The open internet order is short and easy to read, by the way. It's a few easy to understand sentences that essentially says "no blocking, no unreasonable discriminating, and transparency". I recommend you read it before going off on "heavy handed" regulation.
Verizon sued almost immediately, but the Order remained in place until it was overturned in 2014.
Throttling between 2010-2014 dropped to the level of "what they thought they could get away with and not jeopardize the outcome of the court case", but it still happened. In 2011 Verizon famously blocked Google wallet in an attempt to push it's own mobile payment service (ISIS). So when people with about ISPs blocking services like Google, it's because they've done it in the past. Verizon was so bold they even did it when it was still illegal, simply because they knew that they would get the OIO overturned eventually.
I don't know if you remember what happened to internet service in 2014, but things got very bad very quickly. The most publicized example was that Netflix was forced to restructure their entire pricing scheme and prices increased by 25%. Comcast also added previously-unheard-of data caps to their landline internet service in "selected markets". All that happened to me, personally, was that my monthly internet bill doubled, but reports of services becoming unusable were everywhere. The FTC was handing out fines left and right for anti-competitive behavior and breaches of contract,. Unfortunately these fines were on the scale of tens of thousands of dollars, while the anti-competitive practices are generating in the tens of millions. The fines were a toothless joke that were just seen as the cost of doing business.

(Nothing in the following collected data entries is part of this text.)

{"compound": "WAsBr", "space_group": "Pm", "method": "PBE+D3(BJ)", "volume [Å³ per atom]": 20.3}
{"compound": "Fe2PtNi9", "space_group": "P-3m1", "system": "(0001) surface, 6.2 Å film", "method": "GGA-PBE", "remark": "doubtful", "spin polarisation near the Fermi level [%]": -66.60}
{"compound": "In2Ga2AlSb5(11-20) surface", "space_group": "R3m", "system": "6.8 Å thick film", "method": "HSE", "calculated smallest direct gap [eV]": 0.955}
{"compound": "CrSBr", "space_group": "Pmmn", "system": "freestanding sheet, 2-layer-thick film", "method": "LDA", "ionization potential [eV]": 5.64}
{"compound": "InGaAlAs3(010) surface", "space_group": "Imm2", "system": "8.2 Å thick film", "method": "HSE06@PBE", "calculated band gap [eV]": 1.63}
{"compound": "BaPbSSe", "space_group": "R3m", "system": "neutral lead self-interstitial, relative to the pure elements, supercell of 28 atoms", "method": "LAK", "remark": "doubtful: it includes the strain energy of another functional's geometry", "formation energy [eV]": 2.97}
{"compound": "Hf4Ni7Ge6", "space_group": "Im-3m", "system": "Pd substituting for Ni (6-fold site), 14.3% Pd", "method": "LDA (VWN)", "density of states within about 0.4 eV of the Fermi level [states/eV per atom]": 0.719}
{"compound": "YRu2Si2", "space_group": "I4/mmm", "system": "germanium replacing silicon, 1 of 10 replaced", "method": "r²SCAN", "lattice constant a [Å]": 4.175, "lattice constant c [Å]": 9.564, "mean distance from the doped site to its 5 nearest neighbours [Å]": 2.454, "change in volume per atom [%]": 0.641}
{"compound": "FePO3", "space_group": "R3m", "method": "LDA", "largest spin moment on one atom [μB]": 3.911}
{"compound": "Y2GeI2", "space_group": "R-3m", "system": "freestanding sheet, 1L", "method": "r²SCAN+D3(BJ)+SOC", "remark": "doubtful: it includes the strain energy of another functional's geometry", "formation energy [eV per atom]": -1.56}
{"compound": "Li2InAlS4", "space_group": "I-4", "system": "neutral indium-on-aluminum antisite defect, supercell of 32 atoms", "method": "GGA-PBEsol", "mean outward shift of the defect site's first shell of neighbours [Å]": 0.189, "largest shift of a host atom [Å]": 0.190}
{"compound": "CoPt2NiSi2(11-20) surface", "space_group": "R3m", "system": "5.8 Å thick film", "method": "MACE-MPA-0 (machine-learned potential)", "surface energy [J/m²]": 1.65}
{"compound": "beta-Co(110) surface", "system": "6.1 Å thick film", "method": "GGA-PBE", "net magnetic moment [μB per atom]": 1.72}
{"compound": "ZrTi2TaVN5", "space_group": "Imm2", "method": "AM05", "density of states within about 0.4 eV of the Fermi level [states/eV per atom]": 0.513, "largest spin moment on one atom [μB]": 0.000}
{"compound": "In3GaSe2S2", "space_group": "P3m1", "system": "neutral selenium vacancy (site 2 of 2), 32-atom supercell at +1.5% (0001) epitaxial strain", "method": "vdW-DF-cx", "calculated widest gap near the Fermi level [eV]": 0.397, "calculated gap between filled and empty levels [eV]": 0.397}
{"compound": "MoAlSi", "space_group": "P3212", "system": "tin replacing aluminum, 1 of 9 replaced", "method": "LDA", "density of states within about 0.4 eV of the Fermi level [states/eV per atom]": 0.455}
{"compound": "wurtzite InAs", "space_group": "P63mc", "system": "(10-10) surface, 3.7 Å film", "method": "PBE+D3(BJ)", "calculated band gap [eV]": 1.38, "measured": "InAs (wurtzite, P63mc): band gap 0.48 eV (nanostructure, 10 K, polarized photocurrent spectroscopy)"}
{"compound": "kesterite-type Cu2ZnSnSe4", "system": "vanadium replacing tin, 1 of 4 replaced", "method": "GGA-PBEsol", "net spin moment of the cell [μB]": 0.955, "largest spin moment on one atom [μB]": 1.262}
{"compound": "beta-Ge3N4(0001) surface", "space_group": "P63/m", "system": "7.8 Å thick film", "method": "PBE+D3(BJ)", "electron affinity [eV]": 5.35}
{"compound": "La2LuYO6", "space_group": "Pm", "method": "LDA", "mean electron effective mass [electron masses]": 1.26}
{"compound": "In4Ga2AsP2Sb3", "space_group": "P1", "method": "WC", "remark": "doubtful: it includes the strain energy of another functional's geometry", "energy of mixing from In4Ga2P3Sb3 and In4Ga2As3Sb3 in the C2 structure [meV/atom]": -0.645}
{"compound": "WRuN(100) surface", "space_group": "P4/nmm", "system": "4.2 Å thick film", "method": "vdW-DF-C09", "calculated band gap [eV]": 0.00}
{"compound": "InAlN2", "space_group": "I-42d", "system": "germanium replacing indium, +1.2% biaxial strain in the (001) plane (indexed on the ordered cell), 1 in 8", "method": "LDA", "calculated widest gap near the Fermi level [eV]": 1.394, "calculated gap between filled and empty levels [eV]": 0.000, "measured": "Al0.5In0.5N (alloy, wurtzite, P63mc): optical gap 2.56 eV (film, sputtered on sapphire, degenerate n-type 10^20-10^21 cm-3, Burstein-Moss shifted)"}
{"compound": "Li2TaNbO6", "space_group": "R3", "system": "neutral lithium vacancy (site 1 of 2), supercell of 40 atoms", "method": "GGA-PBE", "net spin moment of the cell [μB]": 1, "largest spin moment on one atom [μB]": 0.102}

Task: estimate the r²SCAN+SOC result for orthorhombic TaNbVW9 in Imm2.
Answer: calculated band gap 0.00 eV

Q: What does HSE06+D3 give for trigonal BSe in P-3m1?
A: The volume per atom is 16.6 Å3/atom.

Task: estimate the hybrid DFT (HSE06) result for a gallium-on-cadmium substitution in orthorhombic Ag2CdGeS4 in Pna21 (on 1 of 4 sublattice sites).
Answer: substitutional energy 1.20 eV

Q: What does optB88-vdW give for a neutral gold-on-copper antisite (next to 1 Au and 11 Cu) in orthorhombic AuCu4 in Immm (supercell size: 35 atoms, chemical potential limit: Cu-rich) (remark: doubtful: it includes the strain energy of another functional's geometry)?
A: The defect formation energy is 0.19 eV.

Task: estimate the vdW-DF2 result for MoCoGa in I4mm.
Answer: density of electronic states g(E) within roughly 0.2 eV on either side of the Fermi level 0.647 states/eV per atom, mean Fermi speed 2.903 10⁵ m/s, near-EF spin polarization 29.18 % and maximum atom-resolved spin moment 0.334 μ_B

Q: What does PET-OMAD-S (machine-learned potential) give for orthorhombic Hf3In5 in Cmmm?
A: The heat of formation is -0.18 eV per atom.

Task: estimate the hybrid DFT (HSE06) result for the (100) surface of ZrTiN in Pmmn (9.5 Å film).
Answer: density of electronic states g(E) within roughly 0.2 eV on either side of the Fermi level 0.583 states/eV per atom

Q: What does rev-vdW-DF2 give for the (11-20) rhombohedral LiRuO3 surface in R3c (film thickness 10.0 Å)?
A: The electron work function is 5.91 eV.

Task: estimate the DFT (PBEsol) result for the (11-20) hexagonal Ir3Zn surface in P-6m2 (film thickness 8.2 Å).
Answer: electron work function 4.89 eV

When undoped C (diamond, Fd-3m) is measured, the band gap is 5.48 eV (298 K).
Q: What does DFT (r2SCAN) give for Sb substituting for C in C in Fd-3m (1 in 32)?
A: The calculated widest band gap in the vicinity of the Fermi level is 3.675 eV and the calculated gap between the highest occupied and lowest unoccupied levels is 0.000 eV.

Q: What does MACE-MPA-0 (machine-learned potential) give for LaY4Bi4Sb in Immm?
A: The isotropic aggregate VS is 2.011 km s⁻¹ and the ΘD (elastic) is 208.2 K.

Task: estimate the LAK result for La4Po3Te in Pm-3m (remark: doubtful: it includes the strain energy of another functional's geometry).
Answer: mixing energy relative to LaPo and LaTe in the Fm-3m structure 6.023 meV atom⁻¹

Q: What does DFT (PBEsol) give for tetragonal HfTa5Mo4 in P4/mmm?
A: The elastic stiffness constant C33 is 311.9 GPa, the elastic stiffness constant C44 is 57.23 GPa, the Voigt-Reuss-Hill Poisson ratio ν_VRH is 0.351, the vL (polycrystal) is 4.603 km s⁻¹, the isotropic aggregate VS is 2.208 km s⁻¹ and the ΘD (elastic) is 287.8 K.

Task: estimate the DFT (r2SCAN) result for Ni substituting for Pd (site 3 of 3) in Pd5Zn6 in C2/m (1 in 15).
Answer: substitutional energy 0.88 eV

Experimentally, ZnCo2O4 (Fd-3m) has a band gap of 1.3 eV (film, x-ray photoemission and absorption with optical spectroscopy).
Task: estimate the DFT (PBEsol) result for tetragonal ZnCo2O4 in I41/amd (remark: doubtful).
Answer: calculated widest band gap in the vicinity of the Fermi level 0.665 eV and calculated gap between the highest occupied and lowest unoccupied levels 0.665 eV

Q: What does hybrid DFT (HSE06) give for Zn substituting for Mg in SrMgCu2Ga2 in C2/m (1 in 4) (remark: doubtful: it includes the strain energy of another functional's geometry)?
A: The substitutional energy is 0.38 eV.

Task: estimate the SevenNet-0 (machine-learned potential) result for the (11-20) trigonal Pt2AuZn7 surface in P3m1 (film thickness 6.4 Å).
Answer: surface energy σ 0.73 J/m^2

Q: What does optB88-vdW give for Ta5Mo4Pt in P4/mmm (remark: doubtful: it includes the strain energy of another functional's geometry)?
A: The heat of formation is -0.27 eV per atom.

Task: estimate the DFT (r2SCAN) result for monoclinic La4RuZn2 in C2/m.
Answer: heat of formation -0.29 eV per atom

Q: What does PBEsol+DMFT give for cubic V12Ge3As in Fm-3?
A: The maximum long-time d-shell magnetic moment in the paramagnetic phase is 0.272 μ_B, the largest instantaneous d-shell moment m_inst is 1.882 μ_B and the mass enhancement factor is 1.313.

Q: What does DFT (r2SCAN) give for Be substituting for Mg in MgZnSi2P4 in I-4 (1 in 5)?
A: The substitutional energy is 0.45 eV.

Q: What does DFT (PBEsol) give for a film, in (100) orientation, of IrZn8 (t_film ≈ 8 Å, surface ∥ parent {110}_cubic)?
A: The density of electronic states g(E) within roughly 0.2 eV on either side of the Fermi level is 0.320 states/eV per atom.

Task: estimate the r²SCAN+rVV10 result for Cu substituting for Zn in ZnGeO3 in Pnma (1 in 8).
Answer: total spin moment per cell 1 μ_B and maximum atom-resolved spin moment 0.685 μ_B

Task: estimate the DFT (r2SCAN) result for a sulfur-on-selenium substitution (site 1 of 2) in rhombohedral La8As3PSe4 in R-3m (on 1 of 8 sublattice sites).
Answer: density of electronic states g(E) within roughly 0.4 eV on either side of the Fermi level 0.425 states/eV per atom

Simulation summary

Compound; Symmetry; Case; Method; Remark; Result
8H-carborundum; P6_3mc; -1.5% (0001) biaxial strain; Tersoff (force field); -; "strain energy per atom 8.875 meV atom⁻¹; average in-plane stress (tensile positive) -9.407 GPa"
InBAlN3; P2_1; uniaxial strain ∥ [010]: -3.6%, transverse dimensions constant; GGA-PBEsol; -; "strain energy per atom 15.78 meV atom⁻¹; uniaxial stress (+ tensile, − compressive) -14.11 GPa"
PdCo; P-3m1; -3% biaxial strain in the (0001) plane, other dimensions held; SevenNet-0 (machine-learned potential); not the ground state; "strain energy per atom 34.87 meV atom⁻¹; average in-plane stress (tensile positive) -15.35 GPa"
w-indium(III) nitride; -; +1.5% (0001) biaxial strain; GGA-PBE; -; "strain energy per atom 5.192 meV atom⁻¹; average in-plane stress (tensile positive) 3.385 GPa"
Al4P3As; Pm; +0.75% (100) biaxial strain; PET-OMAD-S+D3(BJ) (machine-learned potential); -; "strain energy per atom 1.094 meV atom⁻¹; average in-plane stress (tensile positive) 1.133 GPa"
TaMoS4; -; sheet, -1.6% biaxial strain in its plane; PET-OMAD-S (machine-learned potential); -; "strain energy per atom 6.830 meV atom⁻¹; mean in-plane stress (σ_xx + σ_yy)/2 (negative in compression) -2.316 N/m"
Ba3ZrTi2O9; P4mm; -2% (001) biaxial strain; rigid-ion Morse (force field); doubtful; "strain energy per atom 10.71 meV atom⁻¹; average in-plane stress (tensile positive) -6.584 GPa"
CdHg3Se2Te2; Pm; -2.4% (001) biaxial strain; Stillinger-Weber (force field); -; "strain energy per atom 8.630 meV atom⁻¹; average in-plane stress (tensile positive) -1.848 GPa"
In2PAs; P-4m2; +2.25% (001) biaxial strain, out-of-plane dimension fixed; DFT-LDA; -; "strain energy per atom 10.93 meV atom⁻¹; average in-plane stress (tensile positive) 2.853 GPa"
Zr4SSe7; -; ultrathin sheet, isotropic in-plane strain of +3%; GGA-PBE; -; "strain energy per atom 17.18 meV atom⁻¹; mean in-plane stress (σ_xx + σ_yy)/2 (negative in compression) 2.080 N/m"
HfZr2TiO8; C222; -3% (001) biaxial strain, out-of-plane dimension fixed; DFT-LDA; -; "strain energy per atom 33.14 meV atom⁻¹; average in-plane stress (tensile positive) -13.80 GPa"
CrVBi2; P-3m1; +1.6% biaxial strain in the (0001) plane, other dimensions held; SevenNet-0 (machine-learned potential); doubtful: it relaxed to a cell whose proportions differ from the given one's by over 8%; "strain energy per atom 4.508 meV atom⁻¹; average in-plane stress (tensile positive) 1.913 GPa"
Al3B5C; Amm2; +3% (001) biaxial strain; PET-OMAD-S (machine-learned potential); -; "strain energy per atom 19.70 meV atom⁻¹; average in-plane stress (tensile positive) 11.65 GPa"
NbTi3Si2Ge2; Pmmm; uniaxial strain ∥ [010]: +2.25%, transverse dimensions constant; PET-OMat-S (machine-learned potential); -; "strain energy per atom 3.671 meV atom⁻¹; uniaxial stress (+ tensile, − compressive) 3.333 GPa"
GeSi3O8; C2/m; -0.75% (100) biaxial strain; SevenNet-l3i5 (machine-learned potential); -; "strain energy per atom 1.486 meV atom⁻¹; average in-plane stress (tensile positive) -3.779 GPa"
LuInGa2O6; P-3m1; -2% (0001) biaxial strain; PET-OMat-S (machine-learned potential); -; "strain energy per atom 7.922 meV atom⁻¹; average in-plane stress (tensile positive) -5.480 GPa"
Co4GeSi3; R3; +1% (0001) biaxial strain, out-of-plane dimension fixed; GGA-PBE; -; "strain energy per atom 3.008 meV atom⁻¹; average in-plane stress (tensile positive) 4.501 GPa"
HfZrTi2NbN5; Imm2; -1% strain applied along the [010] axis; PET-OMAD-S (machine-learned potential); -; "strain energy per atom 1.779 meV atom⁻¹; uniaxial stress (+ tensile, − compressive) -5.598 GPa"
GeSi5N8; Pm; +2% biaxial strain in the (001) plane; MACE-MPA-0+D3(BJ) (machine-learned potential); -; "strain energy per atom 11.34 meV atom⁻¹; average in-plane stress (tensile positive) 8.242 GPa"
HfTiS4; P-3m1; +1% (0001) biaxial strain; PET-OMat-S+D3(BJ) (machine-learned potential); -; "strain energy per atom 1.927 meV atom⁻¹; average in-plane stress (tensile positive) 1.536 GPa"
HfSiSe; P4/nmm; +2% biaxial strain in the (001) plane, other dimensions held; PET-OMat-S (machine-learned potential); -; "strain energy per atom 12.73 meV atom⁻¹; average in-plane stress (tensile positive) 5.140 GPa"
WMn3Co4P4; Pm; +2.25% biaxial strain in the (100) plane; GGA-PBE; doubtful; strain energy per atom 12.24 meV atom⁻¹
TiWRu2; P4/mmm; +3% biaxial strain in the (001) plane, other dimensions held; PET-OMAD-S (machine-learned potential); -; "strain energy per atom 42.61 meV atom⁻¹; average in-plane stress (tensile positive) 14.91 GPa"
wurtzite AlN; P63mc; -0.75% uniaxial strain along [11-20]; MEAM (force field); -; "strain energy per atom 0.352 meV atom⁻¹; uniaxial stress (+ tensile, − compressive) -1.474 GPa"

Calculated properties

With r2SCAN meta-GGA, we obtain for a film of crystalline CuMo on amorphous HfSiO₄, with 2 interfacial O atoms per nm² (remark: a learned potential made the glass) a work function of the parted electrode of 4.552 eV and a unrelaxed work of separation of 1.445 J/m². With r2SCAN meta-GGA, we obtain for largely disordered AlNi on amorphous HfO2 with 2 O/nm² between them (remark: a learned potential made the glass) a work function of the parted electrode of 4.908 eV and a unrelaxed work of separation of 3.369 J/m². With r2SCAN meta-GGA, we obtain for a film of crystalline V₃Ir on amorphous ZrO₂, with 2 interfacial O atoms per nm² (remark: a learned potential made the glass) a work function of the parted electrode of 4.814 eV and a unrelaxed work of separation of 3.647 J/m². Calculations on Pt3Sc on amorphous ZrO2 with r2SCAN meta-GGA (remark: a learned potential made the glass) yield a work function of the parted electrode of 3.847 eV and a unrelaxed work of separation of 2.670 J/m². Calculations on a film of crystalline IrRu on amorphous HfO₂, with 7 interfacial O atoms per nm² with r2SCAN meta-GGA (remark: a learned potential made the glass) yield a work function of the parted electrode of 6.306 eV and a unrelaxed work of separation of 1.608 J/m². With r2SCAN meta-GGA, we obtain for a film of crystalline Rh₃Hf on amorphous Al₂O₃, with 7 interfacial O atoms per nm² (remark: a learned potential made the glass) a work function of the parted electrode of 4.975 eV and a unrelaxed work of separation of 3.171 J/m². Calculations on largely disordered TiZn on amorphous HfO2 with 4.5 O/nm² between them with r2SCAN meta-GGA (remark: a learned potential made the glass) yield a work function of the parted electrode of 4.137 eV. With r2SCAN meta-GGA, we obtain for a film of NbNi on amorphous HfSiO₄ (remark: a learned potential made the glass) a work function of the parted electrode of 4.013 eV and a unrelaxed work of separation of 1.608 J/m². Calculations on a film of WZr on amorphous Al₂O₃ with r2SCAN meta-GGA (remark: a learned potential made the glass) yield a work function of the parted electrode of 3.323 eV and a unrelaxed work of separation of 3.356 J/m². Calculations on AlSr on amorphous HfO2 with r2SCAN meta-GGA (remark: a learned potential made the glass) yield a work function of the parted electrode of 2.592 eV and a unrelaxed work of separation of 2.070 J/m². With r2SCAN meta-GGA, we obtain for a film of Co₃Pt on amorphous ZrO₂ (remark: a learned potential made the glass) a work function of the parted electrode of 4.524 eV and a unrelaxed work of separation of 1.760 J/m². Calculations on a film of Nb₃Pt on amorphous HfSiO₄ with r2SCAN meta-GGA (remark: a learned potential made the glass) yield a work function of the parted electrode of 3.931 eV and a unrelaxed work of separation of 1.762 J/m². Calculations on a film of largely disordered Tl on amorphous HfO₂, with 4.5 interfacial O atoms per nm² with r2SCAN meta-GGA (remark: a learned potential made the glass) yield a work function of the parted electrode of 4.269 eV. Calculations on a film of crystalline Nb₃YN₄ on amorphous ZrO₂, with 7 interfacial O atoms per nm² with r2SCAN meta-GGA (remark: a learned potential made the glass) yield a work function of the parted electrode of 4.603 eV. Calculations on a film of AuZr on amorphous HfO₂ with r2SCAN meta-GGA (remark: a learned potential made the glass) yield a work function of the parted electrode of 3.468 eV and a unrelaxed work of separation of 3.118 J/m². Calculations on a film of largely disordered NiTa on amorphous HfO₂, with 7 interfacial O atoms per nm² with r2SCAN meta-GGA (remark: a learned potential made the glass) yield a work function of the parted electrode of 4.873 eV. Calculations on a film of AgPb on amorphous Al₂O₃ with r2SCAN meta-GGA (remark: a learned potential made the glass) yield a work function of the parted electrode of 3.875 eV and a unrelaxed work of separation of 0.252 J/m². Calculations on a film of crystalline Hf₃MoC₄ on amorphous HfO₂, with 4.5 interfacial O atoms per nm² with r2SCAN meta-GGA (remark: a learned potential made the glass) yield a work function of the parted electrode of 5.015 eV. Calculations on a film of Cu₃Hf on amorphous Al₂O₃ with r2SCAN meta-GGA (remark: a learned potential made the glass) yield a work function of the parted electrode of 3.966 eV and a unrelaxed work of separation of 1.799 J/m². Calculations on a film of crystalline IrNi on amorphous HfSiO₄ with r2SCAN meta-GGA (remark: a learned potential made the glass) yield a work function of the parted electrode of 5.325 eV and a unrelaxed work of separation of 1.001 J/m². With r2SCAN meta-GGA, we obtain for a film of crystalline Al on amorphous Al₂O₃, with 2 interfacial O atoms per nm² (remark: a learned potential made the glass) a work function of the parted electrode of 4.098 eV and a unrelaxed work of separation of 1.579 J/m². Calculations on a film of MoPt on amorphous ZrO₂ with r2SCAN meta-GGA (remark: a learned potential made the glass) yield a work function of the parted electrode of 4.387 eV and a unrelaxed work of separation of 2.645 J/m². With r2SCAN meta-GGA, we obtain for a film of HfPt on amorphous HfO₂ (remark: a learned potential made the glass) a work function of the parted electrode of 3.677 eV and a unrelaxed work of separation of 3.351 J/m². With r2SCAN meta-GGA, we obtain for a film of crystalline Mo₃Rh on amorphous ZrO₂, with 7 interfacial O atoms per nm² (remark: a learned potential made the glass) a work function of the parted electrode of 5.525 eV and a unrelaxed work of separation of 2.180 J/m². Calculations on a film of crystalline Ru₃Pt on amorphous ZrO₂, with 2 interfacial O atoms per nm² with r2SCAN meta-GGA (remark: a learned potential made the glass) yield a work function of the parted electrode of 5.653 eV and a unrelaxed work of separation of 1.543 J/m². Calculations on a film of W₃Sr on amorphous HfO₂ with r2SCAN meta-GGA (remark: a learned potential made the glass) yield a work function of the parted electrode of 2.654 eV and a unrelaxed work of separation of 2.192 J/m². Calculations on crystalline Pt3Al on amorphous HfO2 with 7 O/nm² between them with r2SCAN meta-GGA (remark: a learned potential made the glass) yield a work function of the parted electrode of 5.635 eV and a unrelaxed work of separation of 3.263 J/m². Calculations on a film of crystalline TaZr on amorphous HfO₂, with 4.5 interfacial O atoms per nm² with r2SCAN meta-GGA (remark: a learned potential made the glass) yield a work function of the parted electrode of 4.325 eV and a unrelaxed work of separation of 3.581 J/m². Calculations on a film of crystalline W₃Hf on amorphous Al₂O₃, with 2 interfacial O atoms per nm² with r2SCAN meta-GGA (remark: a learned potential made the glass) yield a work function of the parted electrode of 4.518 eV and a unrelaxed work of separation of 2.872 J/m². Calculations on a film of Ta₃Be on amorphous HfO₂ with r2SCAN meta-GGA (remark: a learned potential made the glass) yield a work function of the parted electrode of 4.061 eV and a unrelaxed work of separation of 3.406 J/m². With r2SCAN meta-GGA, we obtain for a film of crystalline Re₃Ni on amorphous ZrO₂, with 7 interfacial O atoms per nm² (remark: a learned potential made the glass) a work function of the parted electrode of 5.990 eV and a unrelaxed work of separation of 2.181 J/m². Calculations on a film of Re₃Pb on amorphous HfO₂ with r2SCAN meta-GGA (remark: a learned potential made the glass) yield a work function of the parted electrode of 4.212 eV and a unrelaxed work of separation of 0.227 J/m².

However, ISPs were still showing restraint. The FCC was threatening to reclassify the internet under Title II of the communications act of 1934, which would let them reclaim their power to protect the internet.
ISPs absolutely did not want this to happen, but they couldn't help themselves when there was so much money to grab.
So in 2015, the FCC was forced to reclassify the internet as a title II service, which essentially marked the internet as a utility like phone service. This in itself was not net neutrality, but it gave the FCC the power it needed to stop the bleeding. The regulations put into place after that point did end up being more restrictive than the original Open Internet Order, but reclassification wasn't anybody's first choice, not even the FCC. Only a portion of the regulations that are applied to phone service were carried over to the internet.
Today's repeal means that the FCC can no longer has the power to create or enforce any order to preserve an open internet. Meaning the FCC, nor any executive agency, has the power to effectively threaten or even bargain with ISPs into fair competition. This has never happened before. The situation is not the same as "before net neutrality", because that was also "back before wifi" and "back before most people had cell phones". Everything was on dial-up before the net bubble. Dial up connections were heavily regulated, as they counted as phone service.